But taking that further, what is the point then, of taking out your enemy's bases or bunkers? I realize how dense that question sounds. But in the context of a surgical nuclear strike, ok you wiped most of their airbases off the face of the earth...now what?

It seems rather pointless unless you intend to actually invade, in which case you're in for millions of very hostile civilians and not much to gain

2 comments

The realistic scenarios of nuclear war occur as an escalation of some large scale conventional conflict.
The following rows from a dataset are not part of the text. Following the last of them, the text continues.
First-principles data

| compound | symmetry | system | experimental value | functional | remark | result |
|---|---|---|---|---|---|---|
| K2LiGaF6 | Fm-3m | (111) surface | - | r2SCAN meta-GGA | - | E_surf 0.5 J m-2 |
| YNb2O5N | P1 | - | - | r2SCAN meta-GGA | - | calculated band gap Eg 2.8 eV |
| Nb3Te2 | I4/mmm | - | - | PBEsol+DMFT at 600 K with a fixed double counting, paramagnetic | - | DMFT bandgap Eg in the PM phase 0.0 eV; mass enhancement m*/m from DFT+DMFT 1.09; DMFT electronic specific heat coefficient per formula unit 6.0 mJ/(mol K²); DMFT instantaneous local magnetic moment 1.746 μ_B; DMFT persistent local moment 0.10 μ_B |
| Sr2CaP2 | Cmc21 | - | - | LAK | - | calculated min. direct gap 2.00 eV; calculated band gap with SOC 2.00 eV |
| ScB3O6 | C2 | - | - | HSE06 hybrid DFT | - | calculated band gap Eg 6.2 eV |
| Sb8Se3S9 | P-1 | - | - | G0W0@r2SCAN (with r2SCAN's spin-orbit coupling added) | - | calculated ΔEg (direct minus fundamental, SOC-corrected G0W0) 0.10 eV |
| Ca2Ga2O5 | Ima2 | - | - | r2SCAN meta-GGA | - | ΔHf -2.6 eV atom⁻¹ |
| SrZn2O3 | Immm | - | - | r2SCAN meta-GGA | - | calculated band gap Eg 1.9 eV |
| PuGa5 | Immm | - | - | r2SCAN meta-GGA | - | average volume per atom 19 Å^3/atom |
| L11 PdAg | R-3m | (10-14) surface | - | r2SCAN meta-GGA | - | vacuum work function 4.7 eV |
| NiRh3Zn4 | P4/mmm | - | - | r2SCAN meta-GGA | - | density ρ 10.14 g/cm³; signed distance to the hull of all other phases (positive above) 5 meV per atom; E_coh per atom 3.76 eV atom⁻¹; DOS at the Fermi level 0.42 per eV per atom |
| TcCuAl2 | P4/mmm | (111) face | - | r2SCAN meta-GGA | - | E_surf 1.8 J m-2 |
| Cu2AlBS4 | I-4 | - | - | r2SCAN meta-GGA | - | density ρ 3.77 g/cm³; signed distance to the hull of all other phases (positive above) 12 meV per atom; E_coh per atom 4.37 eV atom⁻¹ |
| C9H11O2N3S | Cc | - | - | G0W0@r2SCAN | - | calculated smallest vertical QP gap minus fundamental QP gap (G₀W₀ without e–h interaction) 0.00 eV |
| Yb2Fe3O7 | P63/mmc | (10-10) face | - | r2SCAN meta-GGA | - | E_surf 0.9 J m-2 |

If you take out enemy airbases and nuclear capability, then you can use tactical nukes (or, more likely, you already started using them) to win that conventional war and achieve whatever goals you had in it. There's no reason to invade - just as with Japan in 1945, you can subjugate a country without invading it

That would seem to indicate that reducing civilian loss wouldn't be a likely result of targeting improvements. After all, we ended the war in Japan by intentionally inflicting civilian casualties to force surrender. Seems likely future leaders would make the same calculation. So, the strategy would likely involve destroying the opponent's ability to retaliate add then start massacring civilians until you get an unconventional surrender.
Carpet bombing failed to undermine morale both in Britain and Germany. Here's an anecdote: the village priest when I was little lived through WW II and was a pacifist, a serious one, but he had a vicious hatred for Bomber-Harris, as he was called.
For the lazy like me, here's wikipedia's article on sir Arthur "bomber" Harris:

https://en.wikipedia.org/wiki/Sir_Arthur_Harris,_1st_Baronet

The hostility can be dealt with, if you are sufficiently bestial. Reinhard Heydrich did suppress the resistance in Czechoslovakia, and the reprisals after his assassination convinced Allied leadership never to mount another assassination attempt of Nazi top brass.
Thank you for mentioning this. It is an astonishing story that I did not know.